Friedman was not against giving money to a charitable organisation or helping out friends, he just believed that if anyone wanted to give money to charity or anyone that this should be with their own money. A manager sponsoring the local ballet, soccer club or the Red Cross with corporate funds may be something the shareholders do not want to spend money on. Shareholders may want to spend the proceeds of the businesses’ money on other pursuits. Both shareholders and managers themselves are of course free to give money to charity as well, but their own money.  Friedman also argued that if managers spent money on charitable organisations or any other “social” goal, the managers would be acting as a regulator, as they are effectively imposing a tax and deciding where the proceeds of the tax would go to, and this should be determined through a democratic process, not a corporate executive.

Concept Check

In September 2019 there were so-called “climate strikes” across the world to demand regulatory action on climate change. There were a large number of businesses that expressed their support and encouraged their employees to take the afternoon off (paid) to join the strike.

Let’s go back to your coffee shop for a little bit.

While running the business, you will be both impacted by, and impact, a number of entities in society. Your customers impact whether or not you can stay in business, and at the same time, your service and the quality of you coffee have an impact on the wellbeing of the customers. Your suppliers have an impact on the quality and availability of your coffee, whilst you also impact their ability to be in business. Entities that affect the firm, and/or are affected by the firm, are what we call stakeholders. In reality, stakeholders have an impact on the success of a business.

Shareholder theory does not deny this but rather proposes that stakeholders are a means to an end (maximising wealth for the shareholders, also called shareholder primacy). So for example, if wages can be cut to generate a profit, they should be cut. If dumping waste in a river is cheaper than treating it, the waste should be dumped in the river. If paying liability suits for a defective product is cheaper than making the product safe, then it is best to make the defective product and pay for the lawsuit. The following video shows a debate between Friedman and a student at Cornell University in 1978.
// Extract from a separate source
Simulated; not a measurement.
{"material": "amorphous P₀.₈Ti₀.₂O₂.₄ on Si", "family": "amorphous insulators on silicon, germanium and other cubic channels", "design": {"channel": "Si", "host": "P", "guest": "Ti", "share": 0.2, "nitrogen": 0}, "what": "one cell of amorphous P₀.₈Ti₀.₂O₂.₄", "formula": "Ti6O72P24", "method": "Quenched from the melt with the learned potential PET-MAD, which also gave the vibrations, and relaxed with its cell in r²SCAN (our DFT code). The gap with vibrations is from one snapshot, so its difference from the gap at rest is noisy. A gap is at Γ. It passes over one filled level for every 20 anions, and up to as many empty ones that are spread over fewer than ten atoms. The optical permittivity is from r²SCAN in VASP.", "check_against_measurements": {"summary": "This method failed its check, against internal photoemission from one group on 12 channels and photoemission from seven groups on silicon. Between channels, a change in the insulator's conduction edge over the channel's valence edge was 0.68 eV off (root mean square), where 0.5 was allowed and predicting no change gives 0.70. A change of insulator was 0.69 eV off for electrons, against 0.64, and 0.87 for holes, against 0.92. Without silica, both were about twice as far off as predicting no change. Against internal photoemission, the conduction edges of insulators other than silica lay 0.5 eV too low on silicon, on average, and 0.5 eV too high on germanium. Barriers for holes were 0.7 eV too high on average, and Al₂O₃'s and HfO₂'s on silicon 0.9 to 2.3 eV too high. Nine of the alloy channels weren't compared, SiGe among them. The channel's gap, which the barrier for electrons subtracts, is unchecked, as are the density, the permittivity and the bonds.", "properties": {}}, "caveats": ["By our own rule, a cell is partly crystallised if its cations' strongest Bragg peak is over half a perfect crystal's. Glassy ones have 0.15 to 0.4 of it, and some lie between.", "The hybrid's gaps of these glasses can miss those of real films by about 2 eV either way. Silica's is 9.9 eV against a measured 8.9 (Afanas'ev and Stesmans, 2000)."], "quench_ps": 13.8, "partly_crystallised": false, "density_g_cm3": 2.056, "optical_permittivity_zz": 2.419, "gap_ev": {"r2scan": 2.803, "hse06": 4.053, "dielectric_dependent_pbe0": 6.457, "dielectric_dependent_pbe0_with_vibrations": 6.363}, "cations": {"P": {"anions_around": 4.0, "median_bond_angstrom": 1.548}, "Ti": {"anions_around": 5.833, "median_bond_angstrom": 1.956}}, "largest_force_left_ev_angstrom": 0.029, "structure_from_learned_potential": {"lattice_angstrom": [[12.344, 0.0, 0.0], [0.0, 12.344, 0.0], [0.0, 0.0, 12.344]], "sites_fractional": [["P", 0.7609, 0.4881, 0.2251], ["O", 0.0303, 0.5023, 0.5422], ["P", 0.2245, 0.596, 0.8592], ["O", 0.8405, 0.0257, 0.3793], ["Ti", 0.1529, 0.2297, 0.7148], ["O", 0.6382, 0.5377, 0.2507], ["O", 0.7859, 0.2204, 0.421], ["P", 0.7248, 0.6939, 0.5094], ["O", 0.4372, 0.082, 0.3779], ["O", 0.2401, 0.6058, 0.7303], ["O", 0.6134, 0.2431, 0.9134], ["P", 0.7713, 0.6, 0.9251], ["O", 0.5154, 0.9067, 0.1146], ["O", 0.9896, 0.9704, 0.8413], ["O", 0.3103, 0.1874, 0.2506], ["P", 0.3039, 0.9678, 0.9374], ["Ti", 0.2825, 0.3788, 0.9958], ["P", 0.8046, 0.1465, 0.1476], ["P", 0.3156, 0.5595, 0.6372], ["P", 0.0934, 0.0203, 0.858], ["O", 0.7978, 0.2442, 0.0722], ["O", 0.1388, 0.3795, 0.6637], ["O", 0.3633, 0.3068, 0.4229], ["O", 0.5739, 0.4282, 0.9431], ["O", 0.35, 0.991, 0.2139], ["O", 0.5943, 0.2993, 0.1147], ["O", 0.7498, 0.4466, 0.1118], ["O", 0.6696, 0.6892, 0.6258], ["O", 0.9852, 0.4356, 0.8603], ["P", 0.4086, 0.3356, 0.6823], ["O", 0.3927, 0.6331, 0.5894], ["O", 0.1479, 0.3603, 0.4579], ["Ti", 0.5062, 0.34, 0.4333], ["P", 0.5218, 0.3253, 0.9028], ["O", 0.3166, 0.256, 0.6847], ["O", 0.1556, 0.0829, 0.7703], ["O", 0.491, 0.6662, 0.3019], ["P", 0.6666, 0.5922, 0.7134], ["P", 0.2788, 0.4797, 0.1779], ["O", 0.8533, 0.4057, 0.4758], ["P", 0.1985, 0.179, 0.972], ["O", 0.1836, 0.938, 0.906], ["O", 0.9517, 0.5822, 0.7194], ["P", 0.4019, 0.8989, 0.141], ["O", 0.3155, 0.8981, 0.0447], ["O", 0.8348, 0.0415, 0.1064], ["O", 0.1016, 0.1804, 0.5869], ["O", 0.4819, 0.3317, 0.5848], ["O", 0.6339, 0.6136, 0.4426], ["P", 0.5841, 0.2169, 0.2007], ["O", 0.274, 0.6815, 0.9222], ["O", 0.3719, 0.4201, 0.1199], ["O", 0.0943, 0.6042, 0.8666], ["O", 0.1964, 0.4862, 0.086], ["O", 0.4752, 0.6449, 0.0931], ["Ti", 0.8809, 0.5011, 0.5969], ["O", 0.4911, 0.3244, 0.7766], ["O", 0.7556, 0.3767, 0.2979], ["O", 0.2362, 0.4187, 0.2749], ["P", 0.1312, 0.4349, 0.553], ["P", 0.568, 0.5756, 0.3462], ["O", 0.3608, 0.4532, 0.6938], ["O", 0.9045, 0.6186, 0.9137], ["O", 0.0181, 0.2497, 0.7903], ["O", 0.732, 0.6573, 0.0189], ["O", 0.7289, 0.7985, 0.4582], ["O", 0.8349, 0.2933, 0.8705], ["O", 0.217, 0.2564, 0.8769], ["P", 0.7645, 0.3444, 0.4208], ["O", 0.4941, 0.4832, 0.3821], ["P", 0.8732, 0.1368, 0.3675], ["P", 0.397, 0.0999, 0.2687], ["O", 0.558, 0.5561, 0.7403], ["P", 0.925, 0.3315, 0.7998], ["O", 0.2319, 0.5177, 0.5494], ["P", 0.9811, 0.5597, 0.8346], ["O", 0.7664, 0.4766, 0.9114], ["O", 0.2914, 0.0916, 0.9852], ["O", 0.4892, 0.1332, 0.1805], ["Ti", 0.7163, 0.3494, 0.9895], ["O", 0.0932, 0.1107, 0.96], ["O", 0.6874, 0.1454, 0.2126], ["Ti", 0.2422, 0.283, 0.3555], ["O", 0.7444, 0.5061, 0.6674], ["O", 0.6563, 0.3607, 0.4752], ["O", 0.3885, 0.9592, 0.8577], ["O", 0.4101, 0.3053, 0.9543], ["O", 0.5565, 0.2671, 0.3118], ["O", 0.2024, 0.2572, 0.0669], ["O", 0.366, 0.789, 0.204], ["P", 0.4184, 0.6721, 0.1912], ["O", 0.1746, 0.1577, 0.4035], ["O", 0.2549, 0.4767, 0.8838], ["P", 0.0832, 0.1154, 0.478], ["O", 0.3171, 0.5957, 0.2216], ["O", 0.0699, 0.9996, 0.4887], ["O", 0.8988, 0.3716, 0.6865], ["O", 0.9793, 0.1792, 0.4252], ["O", 0.7315, 0.6484, 0.811], ["O", 0.8823, 0.1862, 0.2482], ["O", 0.8262, 0.6221, 0.5174], ["O", 0.8447, 0.5611, 0.2619]]}, "structure_after_r2scan": {"lattice_angstrom": [[12.025, 0.211, -0.021], [0.211, 11.813, -0.164], [-0.021, -0.164, 12.418]], "sites_fractional": [["P", 0.7637, 0.4977, 0.2375], ["O", 0.0264, 0.5189, 0.5551], ["P", 0.2347, 0.5989, 0.8549], ["O", 0.8377, 0.0093, 0.3711], ["Ti", 0.1537, 0.2209, 0.7114], ["O", 0.6354, 0.5398, 0.2693], ["O", 0.787, 0.2157, 0.4196], ["P", 0.7037, 0.7151, 0.5253], ["O", 0.447, 0.0842, 0.3585], ["O", 0.2535, 0.6058, 0.7278], ["O", 0.6234, 0.2258, 0.9217], ["P", 0.7725, 0.6293, 0.9373], ["O", 0.5232, 0.8955, 0.1186], ["O", 0.9867, 0.9537, 0.8313], ["O", 0.3067, 0.1991, 0.245], ["P", 0.3114, 0.9451, 0.9208], ["Ti", 0.2829, 0.3749, 0.9947], ["P", 0.8146, 0.1421, 0.139], ["P", 0.3255, 0.5526, 0.6318], ["P", 0.093, 0.0033, 0.8486], ["O", 0.8115, 0.2501, 0.0748], ["O", 0.1386, 0.3783, 0.6651], ["O", 0.3543, 0.3164, 0.4262], ["O", 0.5814, 0.424, 0.9296], ["O", 0.3457, 0.9993, 0.1936], ["O", 0.6, 0.3146, 0.1137], ["O", 0.7553, 0.4621, 0.1213], ["O", 0.6513, 0.7138, 0.6423], ["O", 0.9878, 0.4468, 0.8621], ["P", 0.4175, 0.3117, 0.6772], ["O", 0.4038, 0.6232, 0.5806], ["O", 0.1304, 0.3583, 0.461], ["Ti", 0.5043, 0.33, 0.4321], ["P", 0.5315, 0.3113, 0.8994], ["O", 0.3199, 0.2361, 0.6824], ["O", 0.1553, 0.0672, 0.7628], ["O", 0.477, 0.6719, 0.3125], ["P", 0.655, 0.616, 0.7309], ["P", 0.2638, 0.477, 0.18], ["O", 0.8561, 0.4085, 0.4837], ["P", 0.2003, 0.1681, 0.9613], ["O", 0.187, 0.9154, 0.8934], ["O", 0.9403, 0.5997, 0.7278], ["P", 0.4045, 0.8937, 0.133], ["O", 0.3259, 0.883, 0.0312], ["O", 0.8497, 0.0346, 0.0903], ["O", 0.1044, 0.1692, 0.5827], ["O", 0.4921, 0.2915, 0.5803], ["O", 0.618, 0.6256, 0.4592], ["P", 0.5877, 0.2224, 0.1903], ["O", 0.2877, 0.6853, 0.919], ["O", 0.3622, 0.4075, 0.1299], ["O", 0.101, 0.6182, 0.8596], ["O", 0.1892, 0.4891, 0.0807], ["O", 0.4733, 0.6252, 0.1066], ["Ti", 0.8711, 0.5159, 0.6053], ["O", 0.5004, 0.3014, 0.7733], ["O", 0.768, 0.3773, 0.3006], ["O", 0.209, 0.4205, 0.2722], ["P", 0.1256, 0.4385, 0.558], ["P", 0.5575, 0.5794, 0.3616], ["O", 0.374, 0.4388, 0.6827], ["O", 0.9103, 0.6433, 0.9235], ["O", 0.0163, 0.2481, 0.7889], ["O", 0.7338, 0.6943, 0.0305], ["O", 0.6991, 0.8237, 0.4755], ["O", 0.8332, 0.3056, 0.8746], ["O", 0.2162, 0.2511, 0.8708], ["P", 0.7682, 0.347, 0.423], ["O", 0.484, 0.4832, 0.392], ["P", 0.8736, 0.1235, 0.3635], ["P", 0.3981, 0.1069, 0.2535], ["O", 0.5458, 0.5837, 0.7652], ["P", 0.9244, 0.34, 0.8021], ["O", 0.2339, 0.5127, 0.5486], ["P", 0.9818, 0.5769, 0.8386], ["O", 0.7689, 0.5003, 0.9259], ["O", 0.2989, 0.077, 0.9645], ["O", 0.4876, 0.1434, 0.1636], ["Ti", 0.7233, 0.3625, 0.9947], ["O", 0.0934, 0.0984, 0.9515], ["O", 0.691, 0.1396, 0.1959], ["Ti", 0.2312, 0.2855, 0.3576], ["O", 0.7321, 0.5227, 0.679], ["O", 0.6553, 0.37, 0.4728], ["O", 0.3958, 0.9283, 0.8397], ["O", 0.4161, 0.3014, 0.9515], ["O", 0.5616, 0.2696, 0.3051], ["O", 0.2051, 0.2468, 0.0594], ["O", 0.3579, 0.7911, 0.2007], ["P", 0.4104, 0.6666, 0.1988], ["O", 0.1826, 0.1448, 0.4006], ["O", 0.2587, 0.4732, 0.8796], ["P", 0.0921, 0.0987, 0.474], ["O", 0.3038, 0.5957, 0.228], ["O", 0.0864, 0.9774, 0.4841], ["O", 0.8936, 0.3804, 0.6912], ["O", 0.9824, 0.1616, 0.4226], ["O", 0.7284, 0.6752, 0.8234], ["O", 0.8876, 0.1741, 0.247], ["O", 0.812, 0.6417, 0.5301], ["O", 0.8444, 0.575, 0.2803]]}, "run_times": ["r²SCAN and HSE06 on the channel's crystal in our DFT code (8 atoms): 26 s on 16 vCPUs (Intel Xeon).", "melt, quench and vibrations of the glass with PET-MAD, 6 runs (102 atoms): 965 to 1,821 s each on 4 vCPUs (AMD EPYC, Intel Xeon).", "r²SCAN relaxation of the glass in our DFT code, 6 runs (102 atoms): 288 to 1,166 s each on 16 vCPUs (AMD EPYC, Intel Xeon).", "levels of the glass in our DFT code, once with HSE06 and twice with dielectric-dependent PBE0, 6 runs (102 atoms): 188 to 646 s each on 16 vCPUs (AMD EPYC, Intel Xeon).", "melt and quench of the insulator on the channel with PET-MAD, 10 runs (223 atoms): 988 to 1,651 s each on 16 vCPUs (AMD EPYC).", "r²SCAN relaxation of the stack in our DFT code, 10 runs (223 atoms): 173 to 379 s each on 16 vCPUs (AMD EPYC, Intel Xeon)."]}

Milton Friedman on Self-Interest and the Profit Motive (YouTube, 6m56s):

Friedman proposes that perhaps the car company should have put a disclaimer on the product saying “this product is $13 cheaper and therefore has an increased chance of x% of exploding under y situation”. Do you think companies should do this? Do you think they do? Do you think people are really free” if they do not have information on the possible impacts of products on individuals/society when buying a product? Who should be responsible for providing this information?

Enlightened Friedmanite

There is much criticism of Friedman’s view (shareholder primacy), particularly as it is often used to justify focusing on short-term company valuations. If managers are to focus on maximising shareholder wealth in the next year, does that mean they are maximising their wealth over the next 5 years? 10 years? 50 years? Is higher current wealth necessarily in the best interest of shareholders who may hold their investment for years or decades?  “Enlightened” Friedmanites take a longer-term perspective. Is it in the best interests of shareholders to clear-cut a forest and maximise current production, without replanting it? Or to sustainably manage the forest resource so that it provides a moderate level of output for decades to come? This long-term perspective can lead to the same result as managing for stakeholders (discussed next), but there is a difference in motive.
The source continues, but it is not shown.